Only through this prism can we explain the professor’s
“hook” on the very first page of Fateful
Eggs. Bulgakov likes to show bad omens of an impending disaster from the
very beginning.
***
We are now getting down to the second ‘whale’ of
Bulgakov’s Fateful Eggs, which is
Lermontov’s poem Glistening, Run the
Clouds:
“…Wretched
is the world!
Each
person in it is forgotten and lonely amidst the crowd;
And
people all rush toward nonentity,---
But
even though Nature despises them,
She
has her favorites among them, as with other kings.
And
he who has her mark upon himself,
Must
not complain about his lot,
So
that no one, no one would ever say
That
she had nursed a snake at her breast.”
In the person of Professor Persikov, Bulgakov shows us
such a favorite of Nature. This is the only way to explain that something “special, which he possessed alone,
out of the whole world.” With his unique sense of humor, Bulgakov kills off
his protagonist in a most gruesome manner:
“A low man on crooked monkey legs… pushed
his way to Persikov, and with a terrible blow of the stick broke open his head.”
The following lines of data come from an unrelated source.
Relaxed structures from a DFT study of Co on Te's site in free-standing monolayer 2H-MoTe2

They can include metastable forms and reference structures, such as a clean host or a free molecule. Learned potentials proposed many of the starting structures, and made any amorphous part.

A slab (CoMo36Te71, charge -2, net moment 3 μB), relaxed in HSE06:
108
Lattice="21.0747 0 0 -10.5374 18.2512 0 0 0 20" pbc="T T F"
Te 3.594 2 8.147
Te 17.48 2 8.147
Te 0 2.056 8.223
Te -1.772 5.105 8.174
Te 1.772 5.105 8.174
Te -8.75 17.243 8.199
Te -5.227 17.217 8.24
Te 5.227 17.217 8.24
Te 8.75 17.243 8.199
Te 7.054 2.02 8.251
Te 10.537 2.024 8.277
Te 14.021 2.02 8.251
Te 5.268 5.071 8.272
Te 8.785 5.074 8.273
Te 12.29 5.074 8.273
Te 15.807 5.071 8.272
Te -3.519 8.129 8.254
Te 0 8.108 8.272
Te 3.519 8.129 8.254
Te 7.028 8.121 8.279
Te 10.537 8.123 8.294
Te 14.047 8.121 8.279
Te -5.27 11.16 8.287
Te -1.755 11.153 8.267
Te 1.755 11.153 8.267
Te 5.27 11.16 8.287
Te 8.783 11.171 8.284
Te 12.292 11.171 8.284
Te -7.019 14.202 8.263
Te -3.501 14.183 8.265
Te 0 14.183 8.274
Te 3.501 14.183 8.265
Te 7.019 14.202 8.263
Te 10.537 14.226 8.28
Te -1.74 17.222 8.257
Te 1.74 17.222 8.257
Mo 0 -0.002 9.948
Mo 1.891 3.052 9.899
Mo 19.183 3.053 9.899
Mo 3.563 0.008 9.996
Mo 17.512 0.008 9.996
Mo 5.278 3.003 10.019
Mo 15.797 3.003 10.019
Mo 0 6.037 10.005
Mo -3.484 6.103 10.024
Mo 3.484 6.103 10.024
Mo -1.769 9.13 10.049
Mo 1.769 9.13 10.049
Mo -8.759 15.248 10.036
Mo -5.251 15.201 10.045
Mo 5.251 15.2 10.045
Mo 8.759 15.248 10.036
Mo -3.483 18.241 10.039
Mo 3.483 18.241 10.039
Mo 8.782 3.043 10.056
Mo 12.293 3.043 10.056
Mo 7.033 6.089 10.054
Mo 10.537 6.082 10.066
Mo 14.042 6.09 10.054
Mo -5.264 9.122 10.063
Mo 5.264 9.122 10.063
Mo 8.775 9.142 10.071
Mo 12.3 9.142 10.071
Mo -7.027 12.185 10.066
Mo -3.499 12.168 10.062
Mo 0 12.155 10.059
Mo 3.499 12.168 10.062
Mo 7.027 12.186 10.066
Mo 10.537 12.188 10.066
Mo -1.753 15.204 10.055
Mo 1.753 15.204 10.055
Mo 0 18.235 10.054
Co 0 2.119 11.348
Te 3.474 2.01 11.798
Te 7.014 2.018 11.827
Te 10.537 2.021 11.836
Te 14.06 2.018 11.827
Te 17.601 2.01 11.798
Te -1.736 4.981 11.782
Te 1.736 4.981 11.782
Te 5.241 5.049 11.794
Te 15.834 5.049 11.794
Te 8.774 5.067 11.847
Te 12.301 5.067 11.847
Te -3.5 8.093 11.842
Te 0 8.065 11.797
Te 3.5 8.093 11.842
Te 7.019 8.109 11.849
Te 10.537 8.119 11.847
Te 14.056 8.109 11.849
Te -1.752 11.14 11.848
Te 1.752 11.14 11.848
Te -5.266 11.159 11.842
Te 5.266 11.159 11.842
Te -7.029 14.233 11.838
Te -3.509 14.196 11.844
Te 0 14.187 11.839
Te 3.509 14.196 11.844
Te 7.029 14.233 11.838
Te 10.537 14.259 11.817
Te -5.262 17.244 11.81
Te -1.754 17.231 11.842
Te 1.754 17.231 11.842
Te 5.262 17.244 11.81
Te -8.795 17.34 11.788
Te 8.795 17.34 11.788
Te 8.782 11.178 11.853
Te 12.292 11.178 11.853

A slab (CoMo36Te71, charge +1, net moment 2 μB), relaxed in rev-vdW-DF2:
108
Lattice="21.2289 0 0 -10.6145 18.3848 0 0 0 20" pbc="T T F"
Te 0 2.043 8.116
Te 3.544 2.055 8.161
Te 7.08 2.051 8.242
Te 14.15 2.05 8.243
Te 17.685 2.054 8.162
Te -1.782 5.106 8.162
Te 1.782 5.106 8.161
Te -3.546 8.17 8.243
Te 3.546 8.17 8.242
Te -7.082 14.293 8.242
Te 7.081 14.293 8.243
Te -8.853 17.353 8.162
Te -1.77 17.367 8.25
Te 8.853 17.353 8.162
Te 10.614 2.047 8.265
Te 5.308 5.107 8.252
Te 8.848 5.11 8.255
Te 12.381 5.11 8.255
Te 15.922 5.107 8.252
Te 0 8.164 8.254
Te 7.081 8.172 8.255
Te 10.615 8.171 8.264
Te 14.149 8.172 8.255
Te -5.311 11.233 8.265
Te -1.772 11.233 8.25
Te 1.771 11.233 8.25
Te 5.311 11.233 8.265
Te 8.847 11.232 8.255
Te 12.382 11.232 8.255
Te -3.541 14.298 8.25
Te 0 14.299 8.263
Te 3.541 14.298 8.25
Te 10.614 14.299 8.251
Te -5.314 17.368 8.254
Te 1.769 17.367 8.25
Te 5.314 17.367 8.254
Mo 0 0.017 9.959
Mo 3.468 0.041 10.006
Mo 17.761 0.04 10.006
Mo 5.275 3.045 10.04
Mo 15.954 3.045 10.04
Mo -1.755 3.057 9.958
Mo 1.756 3.057 9.958
Mo 0 6.047 10.006
Mo -3.505 6.11 10.04
Mo 3.505 6.11 10.04
Mo -8.845 15.359 10.04
Mo 8.845 15.359 10.04
Mo 7.073 0.017 10.055
Mo 14.156 0.017 10.056
Mo 8.833 3.072 10.068
Mo 12.396 3.072 10.068
Mo 7.078 6.13 10.065
Mo 10.615 6.126 10.073
Mo 14.151 6.129 10.065
Mo -1.782 9.181 10.056
Mo 1.782 9.181 10.055
Mo 5.307 9.178 10.068
Mo 8.843 9.194 10.073
Mo 12.386 9.194 10.073
Mo 15.922 9.178 10.068
Mo 0 12.243 10.065
Mo -3.535 12.259 10.066
Mo 3.535 12.258 10.066
Mo 7.089 12.264 10.068
Mo 10.614 12.255 10.065
Mo 14.14 12.264 10.068
Mo -5.324 15.315 10.055
Mo -1.781 15.328 10.064
Mo 1.78 15.327 10.065
Mo 5.323 15.315 10.056
Mo 0 18.381 10.066
Co 0.001 2.044 11.313
Te 3.452 2.045 11.838
Te 17.777 2.045 11.839
Te -1.728 5.031 11.839
Te 1.728 5.031 11.838
Te 0 8.116 11.828
Te -8.891 17.437 11.838
Te -5.355 17.391 11.827
Te 5.354 17.391 11.828
Te 8.89 17.437 11.839
Te 7.048 2.049 11.87
Te 10.614 2.046 11.871
Te 14.181 2.049 11.87
Te 5.288 5.096 11.85
Te 8.84 5.107 11.884
Te 12.389 5.107 11.884
Te 15.941 5.096 11.851
Te -3.529 8.143 11.87
Te 3.529 8.143 11.87
Te 7.074 8.167 11.884
Te 10.615 8.171 11.883
Te 14.155 8.167 11.884
Te -5.31 11.234 11.871
Te -1.769 11.222 11.875
Te 1.769 11.222 11.875
Te 5.31 11.234 11.871
Te 8.848 11.24 11.884
Te 12.381 11.24 11.884
Te -7.096 14.321 11.87
Te -3.55 14.306 11.874
Te 0 14.299 11.866
Te 3.55 14.306 11.875
Te 7.096 14.321 11.87
Te 10.614 14.322 11.851
Te -1.781 17.371 11.875
Te 1.78 17.37 11.875

A slab (CoMo81Te161, charge +1, net moment 2 μB), relaxed in r2SCAN+rVV10:
243
Lattice="31.8562 0 0 -15.9281 27.5883 0 0 0 20" pbc="T T F"
Te 0 2.044 8.12
Te 3.548 2.058 8.134
Te 28.308 2.058 8.134
Te -1.787 5.109 8.134
Te 1.787 5.109 8.134
Te -14.167 26.552 8.135
Te 14.167 26.552 8.134
Te 7.083 2.052 8.233
Te 24.773 2.052 8.233
Te 5.31 5.11 8.243
Te 26.546 5.11 8.243
Te -3.549 8.174 8.233
Te 0 8.162 8.242
Te 3.549 8.174 8.233
Te -12.394 23.493 8.233
Te 12.394 23.493 8.233
Te 15.928 23.5 8.243
Te -10.63 26.573 8.242
Te 10.63 26.573 8.242
Te 10.619 2.049 8.271
Te 14.159 2.048 8.28
Te 17.698 2.048 8.28
Te 21.238 2.049 8.271
Te 8.855 5.114 8.257
Te 12.391 5.113 8.278
Te 15.928 5.112 8.286
Te 19.465 5.113 8.278
Te 23.001 5.114 8.257
Te 7.087 8.177 8.257
Te 10.623 8.177 8.28
Te 14.16 8.177 8.287
Te 17.696 8.177 8.287
Te 21.233 8.177 8.28
Te 24.77 8.177 8.257
Te -5.314 11.237 8.271
Te -1.772 11.238 8.251
Te 1.772 11.238 8.251
Te 5.314 11.237 8.271
Te 8.854 11.24 8.278
Te 12.391 11.24 8.287
Te 15.928 11.24 8.291
Te 19.465 11.24 8.287
Te 23.002 11.24 8.279
Te -7.083 14.303 8.28
Te -3.543 14.303 8.274
Te 0 14.302 8.273
Te 3.543 14.303 8.273
Te 7.083 14.303 8.28
Te 10.622 14.303 8.286
Te 14.159 14.303 8.287
Te 17.697 14.303 8.287
Te 21.235 14.303 8.287
Te -8.852 17.368 8.28
Te -5.312 17.369 8.282
Te -1.771 17.369 8.279
Te 1.771 17.369 8.279
Te 5.312 17.369 8.282
Te 8.852 17.368 8.28
Te 12.391 17.366 8.278
Te 15.928 17.365 8.28
Te 19.466 17.366 8.279
Te -10.623 20.434 8.271
Te -7.083 20.434 8.274
Te -3.541 20.436 8.279
Te 0 20.436 8.283
Te 3.541 20.436 8.279
Te 7.083 20.434 8.273
Te 10.623 20.433 8.271
Te 14.16 20.428 8.257
Te 17.697 20.428 8.258
Te -8.852 23.5 8.251
Te -5.312 23.503 8.273
Te -1.77 23.503 8.279
Te 1.77 23.503 8.279
Te 5.312 23.503 8.273
Te 8.852 23.5 8.251
Te -7.08 26.57 8.251
Te -3.54 26.57 8.274
Te 0 26.57 8.282
Te 3.54 26.57 8.273
Te 7.08 26.57 8.251
Mo 0 0.002 9.913
Mo -1.769 3.064 9.913
Mo 1.769 3.065 9.912
Mo 3.454 0.049 9.968
Mo 7.069 0.02 10.03
Mo 24.787 0.02 10.03
Mo 28.402 0.049 9.968
Mo 5.271 3.04 10.01
Mo 26.585 3.04 10.01
Mo 0 6.032 9.968
Mo -3.499 6.11 10.01
Mo 3.499 6.11 10.01
Mo 7.076 6.129 10.045
Mo 24.78 6.129 10.045
Mo -1.782 9.177 10.03
Mo 1.782 9.177 10.03
Mo 15.928 21.461 10.045
Mo -10.641 24.522 10.03
Mo 10.641 24.522 10.03
Mo -14.156 24.569 10.01
Mo 14.156 24.569 10.01
Mo 10.605 0.001 10.06
Mo 14.153 0.005 10.073
Mo 17.703 0.005 10.073
Mo 21.251 0.001 10.059
Mo 8.828 3.072 10.051
Mo 12.383 3.069 10.071
Mo 15.928 3.067 10.077
Mo 19.473 3.069 10.071
Mo 23.028 3.072 10.051
Mo 10.612 6.128 10.068
Mo 14.155 6.132 10.08
Mo 17.701 6.132 10.08
Mo 21.244 6.128 10.069
Mo 5.304 9.175 10.051
Mo 8.843 9.192 10.068
Mo 12.388 9.196 10.081
Mo 15.928 9.196 10.085
Mo 19.468 9.196 10.081
Mo 23.013 9.192 10.068
Mo 26.552 9.175 10.051
Mo -3.533 12.249 10.06
Mo 0 12.24 10.053
Mo 3.533 12.249 10.059
Mo 7.08 12.255 10.071
Mo 10.619 12.258 10.08
Mo 14.158 12.262 10.085
Mo 17.698 12.262 10.085
Mo 21.238 12.258 10.08
Mo 24.776 12.255 10.071
Mo -8.85 15.326 10.078
Mo -5.311 15.32 10.073
Mo -1.772 15.319 10.069
Mo 1.772 15.319 10.069
Mo 5.311 15.32 10.073
Mo 8.85 15.326 10.077
Mo 12.391 15.329 10.08
Mo 15.928 15.328 10.081
Mo 19.465 15.329 10.08
Mo -7.086 18.395 10.073
Mo -3.541 18.391 10.074
Mo 0 18.388 10.074
Mo 3.541 18.391 10.074
Mo 7.086 18.395 10.073
Mo 10.625 18.395 10.071
Mo 14.159 18.399 10.069
Mo 17.697 18.399 10.069
Mo 21.232 18.395 10.071
Mo -8.856 21.469 10.06
Mo -5.317 21.46 10.069
Mo -1.773 21.46 10.074
Mo 1.773 21.46 10.074
Mo 5.317 21.46 10.069
Mo 8.857 21.469 10.059
Mo 12.404 21.473 10.051
Mo 19.452 21.473 10.051
Mo -7.098 24.534 10.053
Mo -3.545 24.529 10.069
Mo 0 24.525 10.074
Mo 3.545 24.529 10.069
Mo 7.098 24.534 10.053
Co 0.001 2.045 11.319
Te 3.447 2.046 11.788
Te 7.039 2.049 11.83
Te 24.817 2.049 11.83
Te 28.409 2.046 11.788
Te -1.725 5.027 11.788
Te 1.725 5.027 11.788
Te 5.28 5.092 11.804
Te 26.576 5.092 11.804
Te -3.524 8.137 11.83
Te 0 8.102 11.778
Te 3.524 8.137 11.83
Te -1.765 11.208 11.844
Te 1.765 11.208 11.844
Te -12.413 23.533 11.83
Te -8.874 23.521 11.844
Te 8.874 23.521 11.844
Te 12.413 23.533 11.83
Te 15.928 23.535 11.804
Te -14.207 26.646 11.788
Te -10.682 26.603 11.778
Te -7.109 26.578 11.844
Te 7.109 26.578 11.844
Te 10.681 26.603 11.778
Te 14.207 26.646 11.788
Te 10.598 2.047 11.851
Te 14.152 2.046 11.869
Te 17.704 2.046 11.869
Te 21.258 2.047 11.851
Te 8.832 5.106 11.853
Te 12.38 5.108 11.869
Te 15.928 5.109 11.873
Te 19.476 5.108 11.869
Te 23.025 5.106 11.853
Te 7.068 8.161 11.853
Te 10.611 8.17 11.866
Te 14.156 8.173 11.878
Te 17.7 8.173 11.878
Te 21.245 8.17 11.866
Te 24.789 8.161 11.853
Te -5.302 11.22 11.851
Te 5.302 11.22 11.851
Te 8.844 11.232 11.869
Te 12.386 11.238 11.878
Te 15.928 11.24 11.88
Te 19.47 11.238 11.878
Te 23.012 11.232 11.869
Te -7.078 14.299 11.869
Te -3.538 14.29 11.862
Te 0 14.285 11.854
Te 3.538 14.29 11.861
Te 7.078 14.299 11.869
Te 10.618 14.305 11.873
Te 14.158 14.308 11.878
Te 17.698 14.308 11.878
Te 21.238 14.305 11.873
Te -8.854 17.375 11.869
Te -5.313 17.368 11.866
Te -1.771 17.363 11.866
Te 1.771 17.363 11.866
Te 5.313 17.368 11.866
Te 8.854 17.375 11.869
Te 12.392 17.378 11.869
Te 15.928 17.379 11.866
Te 19.464 17.378 11.869
Te -7.091 20.445 11.862
Te -3.546 20.438 11.866
Te 0 20.436 11.867
Te 3.546 20.438 11.866
Te 7.091 20.445 11.861
Te -10.632 20.452 11.851
Te 10.632 20.452 11.851
Te 14.164 20.452 11.853
Te 17.692 20.452 11.853
Te -5.327 23.511 11.854
Te -1.775 23.506 11.866
Te 1.775 23.506 11.866
Te 5.327 23.511 11.854
Te -3.553 26.573 11.861
Te 0 26.571 11.866
Te 3.553 26.573 11.861

A slab (CoMo36Te71, net moment 1 μB), relaxed in r2SCAN+rVV10:
108
Lattice="21.2375 0 0 -10.6187 18.3922 0 0 0 20" pbc="T T F"
Te -0.064 2.007 8.146
Te -1.786 5.232 8.093
Te -8.751 17.295 8.092
Te 17.681 2.062 8.2
Te -3.542 8.229 8.239
Te -7.033 14.276 8.239
Te 8.855 17.346 8.199
Te 3.464 2.063 8.272
Te 7.054 2.058 8.305
Te 10.614 2.057 8.323
Te 14.166 2.062 8.302
Te 1.749 5.034 8.272
Te 5.28 5.092 8.319
Te 8.826 5.106 8.319
Te 12.372 5.11 8.299
Te 15.921 5.119 8.27
Te 3.539 8.145 8.305
Te 0.022 8.201 8.266
Te 7.065 8.156 8.318
Te 10.602 8.165 8.307
Te 14.15 8.181 8.272
Te 5.318 11.229 8.323
Te 8.842 11.225 8.299
Te 12.39 11.229 8.272
Te -5.291 11.251 8.267
Te -1.74 11.269 8.266
Te 1.799 11.253 8.296
Te -3.5 14.316 8.266
Te 0.037 14.327 8.302
Te 3.572 14.321 8.311
Te 7.099 14.302 8.301
Te 10.624 14.293 8.27
Te -5.276 17.377 8.267
Te -1.744 17.389 8.296
Te 1.8 17.391 8.311
Te 5.351 17.394 8.318
Mo -1.796 3.23 9.89
Mo -10.49 18.287 9.888
Mo 1.588 2.961 10.035
Mo -0.032 6.105 10.009
Mo -3.511 6.171 10.008
Mo -1.768 9.219 10.048
Mo -8.8 15.332 10.008
Mo -5.289 15.317 10.048
Mo -7.118 18.377 10.009
Mo 7.089 0.01 10.082
Mo 10.638 0.006 10.105
Mo 14.191 0.029 10.102
Mo 17.788 0.051 10.066
Mo 5.246 3.041 10.094
Mo 8.824 3.068 10.112
Mo 12.402 3.08 10.104
Mo 15.978 3.074 10.062
Mo 3.487 6.089 10.094
Mo 7.054 6.116 10.117
Mo 10.609 6.125 10.105
Mo 14.154 6.145 10.071
Mo -5.307 9.207 10.057
Mo 1.784 9.2 10.082
Mo 5.299 9.174 10.111
Mo 8.839 9.19 10.105
Mo 12.39 9.197 10.079
Mo -7.069 12.259 10.057
Mo -3.516 12.275 10.062
Mo 0.021 12.27 10.083
Mo 3.555 12.275 10.105
Mo 7.098 12.266 10.104
Mo 10.629 12.251 10.07
Mo -1.752 15.341 10.083
Mo 1.805 15.348 10.103
Mo 5.35 15.341 10.101
Mo 8.881 15.365 10.061
Co -0.728 1.621 11.196
Te 3.379 2 11.837
Te 1.652 4.992 11.837
Te -1.761 5.123 11.812
Te 15.968 5.141 11.827
Te -0.008 8.148 11.826
Te -3.528 8.183 11.837
Te -7.066 14.311 11.837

Here is a response of sorts to Lermontov’s warning:
And
he who has her mark upon himself,
Must
not complain about his lot…
Naturally, Bulgakov has another fig in his pocket to
Lermontov’s line: “So that no one, no one would ever say That she had nursed a snake at her
breast.” He gives Professor V. I. Persikov the acronymic name VIPER
in the very first chapter, which is titled Curriculum
Vitae of Professor Persikov. This is the reason why he is giving him such
an unusual last name: he needs its first three letters: PER.
Bulgakov confirms this in two places.---
1.
When the enraged
crowd comes to kill Professor Persikov, it shouts: “World villain! You let the reptilians
loose!” The Russian word “gad,” which translates as “reptilian,” but also
figuratively as “scum,” comes from the word “gadyuka,” meaning “viper.”
2.
When A. S. Rok,
having received the eggs at his state farm, telephones Persikov to ask him
whether they ought to be washed, he mentions them as being dirty, smeared in
some kind of “gryazyuka.” This last word is an artificial derivative of
“gryaz’,” “dirt,” created to rhyme with the word “gadyuka,” “viper,”
immediately indicating that those were not chicken eggs, but snake eggs.